Why promotion packets get rejected
Promotion decisions depend on clear evidence.
When your packet is vague, incomplete, or hard to evaluate, even strong performance can be overlooked.
The goal is to make your case easy to understand and easy to defend.
What a strong promotion packet includes
A high quality promotion packet shows:
- Clear outcomes tied to business impact
- Increasing scope and complexity
- Consistent ownership of important work
- Signals that you already operate at the next level
Each section should reinforce these signals.
Core sections of a promotion packet
1. Summary
A short overview of why you are ready.
Include:
- Your current role and responsibilities
- The next level you are targeting
- A concise statement of impact and readiness
2. Key accomplishments
Select three to five strong examples.
Each should include:
Initiative
What problem or project this was
Your role
What you owned and drove
Complexity
Why this work mattered or was difficult
Outcome
What changed as a result
3. Impact metrics
Quantify your contributions where possible.
Examples:
- Revenue impact
- Efficiency gains
- Quality improvements
- Customer outcomes
Even directional metrics help.
4. Leadership and influence
Show how you improved outcomes beyond your own tasks.
Examples include:
- Aligning teams
- Mentoring others
- Improving processes
- Driving better decisions
5. Manager support
A strong manager narrative can reinforce your case.

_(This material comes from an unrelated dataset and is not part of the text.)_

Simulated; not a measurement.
{"formula": "Ba2Pd2GaAl", "space_group": "Ibam", "property": "optical response and colour of a metal", "method": {"name": "r²SCAN+rVV10", "program": "dft", "known_error": "In our tests on 21 metals, its reflectance near 633 nm missed the measured one by 4 percentage points in the median, but by 19 to 28 in copper, TiN and AuAl₂, and in an earlier test by 38 in VN."}, "notes": ["The spectrum is that of independent particles, without local fields or spin–orbit coupling. The free electrons' damping isn't calculated, but taken as 0.1 eV. The transitions between bands are smeared by 0.1 eV, and their lifetimes, which would smooth peaks and dips, are left out.", "A reflectance is a flat surface's at normal incidence, and the colour is that of its mirror reflection in daylight. They and ε are means over polarisations. The film is free-standing and has that mean ε, and the sunlight is AM1.5G. The sphere is far smaller than the wavelength, and a value for a range is a mean over photon energy.", "The lowest plasmon is taken as the first energy at which ε₁ rises through zero with an ε₂ under 2, or under 5 if that zero is sharp. The strongest peak of energy loss can lie far higher. Over 8 eV ε₁ often grazes zero, so the plasmon can be many eV wide, and another zero could have counted. Its energy hasn't been tested against measurement."], "values": {"unscreened_plasma_energy_of_free_electrons_eV": 4.12, "least_unscreened_plasma_energy_over_polarisations_eV": 1.74, "polarisation_of_plasmon_and_onset": "along a", "lowest_plasmon_eV": 8.25, "interband_onset_eV": null, "reflectance_percent": {"450 nm": 59, "550 nm": 62, "633 nm": 64, "650 nm": 64}, "permittivity_at_633_nm": {"ε1": -7.2, "ε2": 15}, "interband_ε2": {"0.5 eV": 58, "0.75 eV": 34, "1 eV": 23, "1.25 eV": 19, "1.5 eV": 19, "2 eV": 14, "3 eV": 5.1, "5 eV": 3.9}, "plasmonic_quality_−ε1/ε2_at_633_nm": 0.47, "colour_CIELAB": {"L*": 83, "a*": 1, "b*": 3, "C*": 3}, "sunlight_absorbed_by_an_opaque_piece_percent": 35, "daylight_through_a_10_nm_film_percent": 32, "width_of_hyperbolic_range_eV": 0.0, "absorption_of_a_small_sphere_in_water_um2_per_um3": {"400 to 700 nm": 30, "700 to 1350 nm": 4.8}, "mean_interband_ε2_from_800_to_2500_nm": 28}, "structure": {"cell": {"a": 6.097, "b": 17.101, "c": 6.168}, "sites": [["Ba", "8j", 0.2463, 0.1609, 0], ["Pd", "8j", 0.2443, 0.4213, 0], ["Ga", "4a", 0, 0, 0.25], ["Al", "4b", 0.5, 0, 0.25]], "relaxed_in": "r²SCAN+rVV10", "starting_structure": "a calculated one from the Alexandria database"}, "ground_state": {"method": "r²SCAN+rVV10", "program": "dft", "energy_above_hull_meV_per_atom": 91, "magnetic_order": "none"}, "notes_on_the_results": {"notes": ["The free electrons' plasma energy is 4.12 eV (4.9 along a, 1.7 along b and 4.9 along c). The plasmon is given for light polarised along a, where the crystal conducts best. That polarisation's ε₁ first rises through zero at 4.12 eV, but with an ε₂ of 4.2 that is too damped to count as a plasmon. With such a loss a zero counts only if its width is under a fifth of its energy, and this one's width is 3.37 eV. The lowest zero that is sharp, or has little loss, is the plasmon at 8.25 eV.", "Up to 8 eV, the mean ε₂ of the transitions between bands has a local peak of 5.0 at 4.4 eV. For light polarised along a, the ε₂ of the transitions between bands is already over 1 at 0.3 eV, the lowest energy that is looked at, so no onset is given. A clear window, in which it stays under 1 just above the plasmon, is looked for only where the plasmon lies under 5 eV.", "At 633 nm, depending on the polarisation, it reflects 66% along a, 59% along b and 67% along c, a contrast of 8 points.", "Between 0.5 and 5 eV, a small sphere of it in water absorbs with its most prominent peak at 3.79 eV, where its cross-section for each volume is 82 μm² per μm³ and ε is −1.7 + 3.8i for the polarisation that absorbs most. The sphere's plasmon needs ε₁ near −3.5 and a small ε₂.", "From 0.3 eV, the lowest energy that is looked at, to 1.88 eV, ε₁ is negative for one polarisation and positive for another, and that is the widest of several such stretches. But to count as hyperbolic it has to be larger in size than ε₂ in both, and no such range is 0.05 eV wide. Within that stretch it comes nearest at 1.20 eV, where ε is −23 + 21i along a, 16 + 20i along b and −22 + 19i along c."]}, "run_times": {"this_property": ["r²SCAN+rVV10 single point with independent-particle optics (12 atoms, 200 k-points, 100-point k-mesh for the optics, 203 bands, k·p interpolation between the k-points): 1.8 min on 16 vCPUs (Intel Xeon)."]}}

Make it easy for your manager by providing structured evidence they can use.
Example of a strong accomplishment
Initiative
Led redesign of onboarding flow
Your role
Owned problem definition, aligned cross functional teams, and drove execution
Complexity
Required coordination across product, design, and engineering with competing priorities
Outcome
Improved activation rate and reduced onboarding friction
How to choose your best examples
Focus on work that shows:
- Visible impact
- Clear ownership
- Broader scope than your current level
- Repeatable success
Avoid including too many small wins.
Common mistakes
Including too much detail
Clarity matters more than volume.
Mixing tasks with outcomes
Highlight what changed, not just what you did.
Weak narrative
Your packet should tell a clear story of growth and readiness.
Last minute preparation
Reconstructing months of work leads to weaker evidence.
How to prepare over time
Maintain a running record of:
- Major accomplishments
- Metrics and outcomes
- Feedback and recognition
- Leadership examples
- Cross team work
This reduces friction when building your packet.
Final takeaway
A strong promotion packet makes the decision easy.
Focus on clear evidence of impact, ownership, and scope.
When your case is simple to understand, it is easier to approve.